Okay! So it’s Last Year at Marienbad, the famous art film that won the golden lion at the Venice film festival back in 1961, and kicked off the art-movie craze in the states and everyone just thinks is so… something. I had seen it with someone on video a few years ago, and I was into it, but he wanted to turn it off after 30 minutes, so I had never seen it in its entirety. The friend who came along with me this time printed out a bunch of different reviews and we were both relieved to find that no one really had a definitive take on what was going on here—Whew! What a relief! It’s a long dream, it’s a repeating state of mind, it’s a visual tone poem… whatever, so we were free to watch without all that anxiety about feeling we might be missing the big and all-important point.
My friend alerted me to the fact that in the big shot of people walking around in the formal French garden, the one often seen on the posters for this movie, the people have shadows, apparently painted on, while the shrubs don’t. Hmmm. So we were both on the lookout for various ways of keeping the viewer off-kilter.
The movie begins with shots moving through an ornate hotel as a repeating monologue keeps coming in and out about the rooms, the carpets so thick they muffle the sounds, etc. Then we see people watching a play, and a guy describes this strategy game that everyone who is not him seems to lose. Eventually we get around to this guy who is convinced that he met this woman the year before, but she has no recollection of him. She is married to the guy who always wins the strategy game. It goes on like this, and continues like this, focusing primarily on the guy trying to convince the woman they’ve met before, and her saying no, while taking breaks here and there to discuss the meaning of this statue that stands outside.
So I look over and my friend is seriously nodding, and I decide to just let him go because you really can miss large portions of this and feel like you saw it, and it seemed like the absolutely perfect movie to sleep through anyway, as there’s no plot to have to keep up with and the whole thing is in low-spoken French and every now and then you open your eyes and see a statue or a garden or whatever. I’m sure that this was partly influenced by the absolutely delightful nap I had during the latter half of Eraserhead, and realizing how much better this movie would have been for a great nap: at least there were no jarring industrial noises every few minutes. I should have a home film fest of movies that are perfect for sleeping through. Anyway, my friend awoke and was subjected to the final 45 minutes here.

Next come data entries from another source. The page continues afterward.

Computed values

Formula	Symmetry	Case	Theory	Remark	Result
ZrHfO4	Pc	H–vacancy defect pair (H(i)–v(Zr)), polar orthorhombic phase, Hf and Zr in alternate (001) planes, charge -3, C1 symmetry	RPBE at r2SCAN's lattice	-	H–O bond length at the defect 0.972 angstrom; d(H···O) from the defect H to the closest acceptor it faces 2.361 angstrom
amorphous AlOF	-	reaction AlBr* + F* + HBr(g) → AlBr2* + HF(g) at a top Al atom (originally bonded to 4 F and 2 O), in a rebuilt form of the surface, 1.39 nm² cell	HSE06-D3(BJ)//r2SCAN+rVV10	not checked against measurements; a state may be metastable; one site of one small amorphous model	reaction energy ΔE for taking up the ligand 0.30 eV
a 5-atom Pt cluster on bare monoclinic HfO2(-111)	-	lowest heaped or upright form	r2SCAN+rVV10	-	minimum Pt-Pt interatomic distance in the cluster 2.50 angstrom; shortest adsorbate–O(surface) distance 2.01 angstrom; Bader charge transfer from the cluster to the support (positive when the cluster loses electrons) -0.26 e; cluster net spin magnetic moment from Hirshfeld analysis 0.1 μ_B; adhesion energy of the cluster to the support, without cluster relaxation energy (positive = attractive) 7.52 eV
4H-SiC	P63mc	Ir on Si's site, 4H polytype, hexagonal (h) Si site, charge +1, no free-carrier scattering, averaged over directions	HSE06 (partly with r2SCAN force constants) + T-matrix and Boltzmann transport	the same calculation in r2SCAN missed its lab check on dopants that give free carriers; the defect's scattering is probably a little low; from a small supercell, whose images affect the defect strongly	κ_ph (T = 300 K, n_def = 1 × 10¹⁷ cm⁻³) 464 W/mK; κ_ph (T = 300 K, n_def = 1 × 10¹⁸ cm⁻³) 426 W/mK; lattice thermal conductivity κ_l (300 K, 1e19 defects/cm³) 318 W/mK; phonon thermal conductivity at 300 K and a defect density of 1 × 10²⁰ cm⁻³ 145 W/mK
TiN(001)/a-HfO2/TiN(001) stack with 5.2 extra O atoms per nm²	-	added O atom (bonded to 2 Ti at 1.87 to 1.90 Å and 1 Hf at 2.09 Å; 1.5 Å into the amorphous HfO2 from the electrode's outer plane) at interstitial O (1.5 Å into the amorphous HfO2 from the electrode's outer plane) in a stack	LAK ΔSCF on r2SCAN geometries	atoms' shifts narrowly missed their lab check; one small model of the interface; the stack has a lower, rebuilt form; includes a wider rearrangement of the stack; atoms move off their sites; the shift's zero is unsure by a few tenths of an eV	O 1s XPS chemical shift from the mean binding energy 3–5.5 Å from the metal electrode in defect-free amorphous HfO2 -0.37 eV
amorphous SiO2 with 4.1 OH/nm²	-	tris(dimethylamino)silane adsorbed on a full inhibitor layer of (dimethylamino)trimethylsilane (bound by SiMe3(NMe2) + H* → SiC3H9* + C2H7N; 2.8 per nm²), 1.45 nm² cell	HSE06-D3(BJ)//r2SCAN+rVV10	not checked against measurements; one patch of a glass that a learned potential made; the slab has a lower form	molecular E_ads, negative for exothermic adsorption -0.67 eV
gaseous Zn(NCO)2⁻	-	doublet, anion of: bis(isocyanato)zinc	ωB97X-D3(BJ)	-	Zn Hirshfeld charge 0.20 e; Hirshfeld charge on each isocyanato ligand -0.60 e; Hirshfeld atomic spin population of zinc 0.81; Hirshfeld spin population on each isocyanato ligand 0.09
amorphous In-Ga-Zn oxide (In:Ga:Zn = 2:2:1)	-	O atom (bonded to 2 In and 2 Zn; 2.90 Å from the defect) at interstitial H (charge -1; as H on metal; nearest metals In at 1.7 Å, Ga at 2.5 Å, Ga at 2.6 Å, Zn at 3.2 Å and Ga at 3.3 Å)	LAK on r2SCAN geometries	such values missed their lab check; a learned potential made the glass; usually not the lowest form at this charge; includes a lasting rearrangement of the glass	C_Q(¹⁷O) 0.99 MHz
gas-phase reaction RhH(CO)4 → Rh(CO)4 + H	-	-	a collision-limit estimate on PBE0-D3(BJ) with Lindemann falloff	not checked against measurements	log10(k_max / s⁻¹) at 300 °C in 100 Pa N2, with k_max an upper bound on the rate constant -7.9
diamond cubic Si	Fd-3m	Cu–Zn defect pair (Cu(i)–Zn(Si)), charge +1, spin 1, about C3v symmetry, nucleus: Si with 4 Si at 2.35 to 2.38 Å and 1 Cu at 2.55 Å, 2.35 Å from the atom with the most spin, mean of 3 alike	PBEsol on HSE06 geometries	the ground state is unsure; probably depends on the cell's size; the isotropic part lacks core polarization	²⁹Si a_iso 2.07 MHz; ²⁹Si anisotropic hyperfine parameter b (with A∥ = a + 2b) -0.85 MHz
reaction [TiF2(OH)2(H2O)2](aq) ⇌ [TiF2(OH)3(H2O)]⁻(aq) + H⁺(aq)	-	-	r2SCAN-D4/SMD//B3LYP-D4 with 12 explicit outer waters	the same calculation in ωB97M-V/SMD missed its lab check; the method's mean absolute error on like measurements is 2.6 log units	negative base-10 logarithm of the acid dissociation constant at 25 °C 5.2
Y,Nb co-doped antipolar orthorhombic Pbca HfO2 with 6.25% Y and 6.25% Nb on the cation sites	-	stress-free, one quasi-random Hf28Y2Nb2O64 cell	r2SCAN+rVV10	not checked against measurements	energy relative to the polar orthorhombic Pca2_1 phase -18.0 meV per formula unit
gas-phase reaction Ga(nacnac)3 → Ga(nacnac)2 + nacnac	-	nacnac: N,N'-dimethyl-2,4-pentanediiminato	ωB97M(2)//PBE0-D3(BJ)	not checked against measurements; the program warned about an electronic state	ΔH_diss(298 K) of the bond 336.4 kJ mol⁻¹
MoP	P-6m2	vacancy-mediated Ru diffusion, on Mo's site, paired with a vacancy of Mo	PBEsol on r2SCAN geometries	the same calculation in r2SCAN missed its lab check; a structure wasn't relaxed in its final electronic state; a saddle isn't fully relaxed	diffusion activation energy at constant vacancy concentration 3.91 eV
2H-MoS2	P63/mmc	interstitial Ag	r2SCAN+rVV10	-	r_min(Ag–S), charge state q = +1 2.52 angstrom
gaseous ScOCl⁺	-	doublet, cation of: chlorooxoscandium	ωB97X-D3(BJ)	-	Sc Hirshfeld charge 1.24 e; O Hirshfeld charge -0.17 e; Cl Hirshfeld charge -0.07 e; Hirshfeld atomic spin population of scandium 0.02; Hirshfeld atomic spin population of oxygen 0.94; Hirshfeld atomic spin population of chlorine 0.04
amorphous InGaZnO4 (cooled at 3 K/ps)	-	O atom (bonded to 2 In, 1 Ga and 1 Zn; 3.62 Å from the defect) at interstitial H (charge +1; as a hydroxyl; nearest metals Zn at 2.5 Å, In at 2.6 Å, Ga at 2.9 Å, Zn at 2.9 Å and Zn at 3.1 Å)	LAK on r2SCAN geometries	such values missed their lab check; a learned potential made the glass; includes a lasting rearrangement of the glass	C_Q(¹⁷O) 2.37 MHz
gas-phase dissociation MoO(OMe)⁻ → Mo(OMe) + O⁻	-	-	ωB97M-V//ωB97X-D3(BJ)	not checked against measurements; unsure, as CCSD(T) disagrees	dissociation energy at 0 K 6.19 eV
wurtzite Al0.75Sc0.25N with Y on 16.7% of the cation sites	-	(0001) film at +2% biaxial strain, one quasi-random Al28Sc12Y8N48 cell	DFT (LDA)	the same calculation in r2SCAN+rVV10 missed its lab check	electromechanical coupling coefficient k_t² 35.6 %
bare Mo(110)	-	reaction [C4H9S]* + MoCl5 → Cl* + [C4H9S]MoCl4* at a full inhibitor layer of butanethiol (bound by BuSH → C4H9S* + ½ H2; 5.9 per nm²), less one molecule per cell,, 1.54 nm² cell	r2SCAN+rVV10	not checked against measurements; other bonds change too; the separated products may be too high	reaction energy including product desorption, relative to the separated reactants 1.03 eV
MoO2I2 + N2H4 → MoO2(NH2NH)I + HI (gas-phase protonolysis)	-	-	ωB97X-D3(BJ)	-	S(TS) − ΣS(isolated starting reactants) at 298 K and 1 bar for step 2 of 2 on the singlet path -168.2 J/(mol K); vibrational zero-point term in H(TS) − H(separated reactants) for elementary step 2 of 2 along the singlet route -10.6 kJ mol⁻¹
surface reaction CCH2CH2CCCHCHC* + O* ⟶ CCHCH2CCCHCHC* + OH* on the Ru(0001) slab	-	-	harmonic transition-state theory on rev-vdW-DF2	this method missed its lab check on barriers	base-10 logarithm of the per-site forward rate constant in s⁻¹ at 200 °C and unit coverages -2.4; base-10 logarithm of the per-site forward rate constant in s⁻¹ at 300 °C and unit coverages 0.4; base-10 logarithm of the per-site forward rate constant in s⁻¹ at 400 °C and unit coverages 2.3; log10 of the backward rate constant in site⁻¹ s⁻¹ at 300 °C and unit coverages 5.0
w-AlN	-	Sn dopant on an Al site (Sn(Al)), net spin 1 μB at charge 0 and 0 μB at charge -1	DD-r2SCAN	one charge is never the lowest (negative U); one vibration describes it poorly; such barriers missed their lab check, and real ones can be far lower	classical barrier to electron trapping by the defect in charge state 0, from configuration-coordinate curves 0.04 eV; Marcus activation energy for electron capture by the defect in charge state 0 0.02 eV; hole capture barrier from Marcus theory (initial charge state -1) 2.20 eV
amorphous indium gallium zinc oxide (In:Ga:Zn = 3:2:1 in atomic ratio) with interstitial oxygen	-	at a site where it rests at charge 0 as a peroxide ion, with O bonded to Zn at 2.10 Å, In at 2.13 Å, In at 2.37 Å, and O bonded to Ga at 2.08 Å, In at 2.27 Å, In at 2.58 Å	DD-PBE0	a learned potential made the glass; not checked against measurements, and a related check on crystals missed; one site in one model	(2−/0) level's depth below the conduction band minimum 1.11 eV; (2−/0) level relative to the valence band maximum 1.93 eV
the gas-phase dissociation GeHBr3 → GeHBr2 + Br	-	-	CCSD(T)//ωB97X-D3(BJ)	not checked against measurements	D_0 3.29 eV
Au_6 cluster adsorbed on Cu(100)	-	lowest heaped or upright form	r2SCAN+rVV10	-	minimum Au-Au interatomic distance in the cluster 2.72 angstrom; shortest adsorbate–Cu(surface) distance 2.48 angstrom; Bader charge transfer from the cluster to the support (positive when the cluster loses electrons) -1.47 e; cluster net spin magnetic moment from Hirshfeld analysis 0.0 μ_B; adhesion energy of the cluster to the support, without cluster relaxation energy (positive = attractive) 12.77 eV
amorphous gallium-zinc oxide (2:1 Ga:Zn)	-	Zn atom (neighbours O at 1.97, 2.09, 2.12, 2.16 and 2.21 Å; nearest metal Zn at 2.82 Å; 2.71 Å from the defect) at an O vacancy holding two H (charge +1; as two H on metals; the missing O was bonded to 2 Ga and 2 Zn; nearest metals Ga at 2.2 Å, Zn at 2.4 Å, Ga at 2.4 Å, Zn at 2.6 Å and Ga at 3.6 Å)	DFT-r2SCAN	a learned potential made the glass; this form is never the stable one in HSE06	N_s↑ − N_s↓ in the atom's PAW sphere -0.002 electrons; p-electron spin moment of the atom within its PAW sphere -0.002 electrons; on-site d spin population (PAW sphere) 0.001 electrons
wurtzite GaN	P63mc	Ti on Ga's site, charge 0, spin 1/2, about Cs symmetry, nucleus: Ga with 4 N at 1.94 to 1.96 Å, 3.23 Å from the atom with the most spin, mean of 2 alike	r2SCAN on HSE06 geometries	-	spin density integrated over the atom's Voronoi cell 0.008 electrons
yttrium and molybdenum co-doped ZrO2, monoclinic P21/c polymorph, 12.5% and 6.25% of cation sites respectively	-	stress-free, one quasi-random Zr26Y4Mo2O64 cell	HSE06 on r2SCAN+rVV10 geometries	not checked against measurements	top of the occupied states relative to that of the polar Pca2_1 phase, anion-aligned 0.01 eV; CBM position referenced to the CBM of the polar Pca21 phase, using anion alignment -0.02 eV
oxygen vacancy with incorporated nitrogen near the interface between amorphous HfO2 and the amorphous In2O3 beneath it	-	0.0 Å into the amorphous HfO2 from interface 1	DFT-r2SCAN	one site in one model; shallow levels aren't counted; includes a wider rearrangement of the stack	stable charge state q at E_F = E_V (amorphous In2O3) 4 e; stable charge state with the Fermi level at the conduction band minimum of a-In2O3 -1 e
In-Ga-Zn oxide (amorphous, 2:1:1 metal atomic ratio)	-	O atom (bonded to 2 In and 2 Zn; 3.06 Å from the defect) at interstitial H (charge -1; as H on metal; nearest metals Ga at 1.6 Å, Zn at 2.4 Å, In at 2.7 Å, In at 3.3 Å and In at 3.3 Å)	DFT-r2SCAN	not checked against measurements; a learned potential made the glass; usually not the lowest form at this charge; without the cell's charged background, about 0.2 eV higher per unit of positive charge; with the core hole its sign may differ	initial-state ΔBE(O 1s) vs. the O mean in the defect-free film -0.19 eV; initial-state oxygen 1s core-electron binding energy minus that of the same atom without the defect -0.24 eV
HNMe2 adsorbed on fluorinated β-Ga2O3(010), with 2.9 terminal F and 8.7 bridging F per nm²	-	coverage 0.73 per nm², intact	RPBE-D3//r2SCAN+rVV10	not checked against measurements; the surface is metastable, as it has a lower form	adsorption energy, negative when adsorption is favourable -1.91 eV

Throughout there are a bunch of dislocating effects, such as the scene suddenly shifting from day to night and back, clothing suddenly shifting from white to black and back, events we heard had happened a year ago happening now, the same person entering a room from different doorways, stuff like that. You notice it, you think “huh,” and you kid yourself that it means you’re getting something out of this movie.
A friend of mine later [the same one who turned it off 30 minutes in when we watched it before, but enjoyed it much more this time] told me his theory that all of the people were dead and are in a sort of purgatory, and I have to say that theory makes the most sense of anything, especially as later in the film we have discussion of the guy getting shot and the woman falling off a banister, and this helps put in context a lot of the white feathery dresses the woman wears and the flares to white that happen later on. So there ya are.
I thought I would just sit back and let it wash over me, but I have to admit that the final 30 minutes were pretty arduous. It was nice, I don’t think I got anything out of it [aside from now being able to say I’ve seen it], and that’s about the complete story.
I guess you have to see it at least once.